Right now, DBZ is still as IOTL, appearing in syndication first and dubbed by Ocean Group. It will most likely appear on Toonami starting in 1998 as IOTL.

Evangelion will probably also go as IOTL at least for the immediate future.
 
Evangelion will probably also go as IOTL at least for the immediate future.
Any chance that the earlier larger export market and SEGA's better standing ITTL (IIRC they sponsored the series, one of the supporting characters [Hikari I think] even had a Saturn) means that the budget may not get slashed at the last second and the two/three last episodes won't get cut & shoehorned into the rushed finale of OTL?
 
Any chance that the earlier larger export market and SEGA's better standing ITTL (IIRC they sponsored the series, one of the supporting characters [Hikari I think] even had a Saturn) means that the budget may not get slashed at the last second and the two/three last episodes won't get cut & shoehorned into the rushed finale of OTL?

Hmmm.....we'll see. :)
 
Any chance that the earlier larger export market and SEGA's better standing ITTL (IIRC they sponsored the series, one of the supporting characters [Hikari I think] even had a Saturn) means that the budget may not get slashed at the last second and the two/three last episodes won't get cut & shoehorned into the rushed finale of OTL?

Hmmm.....we'll see. :)

Bandai would pull a bigger role too, when series was lagging, they sponsored it alongside SEGA(that is why saturn cameo and wonderswan one in the movie,here would be a VENUS) and as sega was big localizing anime games(before stolar killed it), something can be done....
 
Does this also bode well for a U.S release of at least a couple of the Saturn Evangelion games?
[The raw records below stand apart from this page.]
Within optB86b-vdW, a neutral W-on-Co antisite defect (next to 8 Co, 2 Nb, 1 Ta and 1 W) in orthorhombic TaNbWCo9 (space group Amm2) (24-atom cell, μ_i = μ_i(pure element)) (remark: doubtful: it includes the strain energy of another functional's geometry) is found to have a defect formation energy of 1.53 eV.

Within r2SCAN+rVV10+SOC, a neutral Ti vacancy defect (site 1 of 2) in monoclinic Ti2PdSi2 (space group C2/m) (30-atom cell, μ_i = μ_i(pure element)) (remark: doubtful: it includes the strain energy of another functional's geometry) is found to have a defect formation energy of 2.83 eV.

A neutral Te-on-Zn antisite in CdZn3S3Te (space group R3m) (32-atom cell, from the pure elements) was studied in r2SCAN, where its defect formation energy equals 3.56 eV.

A neutral W vacancy defect (site 2 of 3) in trigonal W3SnS7Se (space group P3m1) (36-atom cell, μ_i = μ_i(pure element)) was studied in rev-vdW-DF2 (remark: doubtful: it includes the strain energy of another functional's geometry), where its defect formation energy equals 5.32 eV.

A neutral Pb vacancy defect (site 5 of 5) in orthorhombic Pb5CdSe3Te3 (space group Pmm2) (24-atom cell, μ_i = μ_i(pure element)) was studied in LDA (remark: doubtful: it includes the strain energy of another functional's geometry), where its defect formation energy equals 1.94 eV.

Within HSE06, a neutral Se vacancy defect (site 4 of 7) in monoclinic W3MoSSe7 (space group Pm) (24-atom cell, μ_i = μ_i(pure element)) (remark: doubtful: it includes the strain energy of another functional's geometry) is found to have a defect formation energy of 3.28 eV.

Or maybe a new game or two not made IOTL.
If the extra episodes do get made ITTL, that would butterfly away "Death & Rebirth" and "End of Evangelion"; could they be replaced by OVA series of one or two of the spin-off manga? I'd especially love to see NGE: Campus Apocalypse as an anime. (That series was short but sweet; it quit while it was ahead & left me wanting more.)

OOH! Since SEGA owns Bandai do we get any Cowboy Bebop game? An RPG? A glorified shooter-with-a-plot (or maybe a Starfox knockoff) where we can play as any of the three main characters in their fighters (i.e. Spike&Swordfish, Faye&Zipcraft, or Jet&Hammerhead) at least?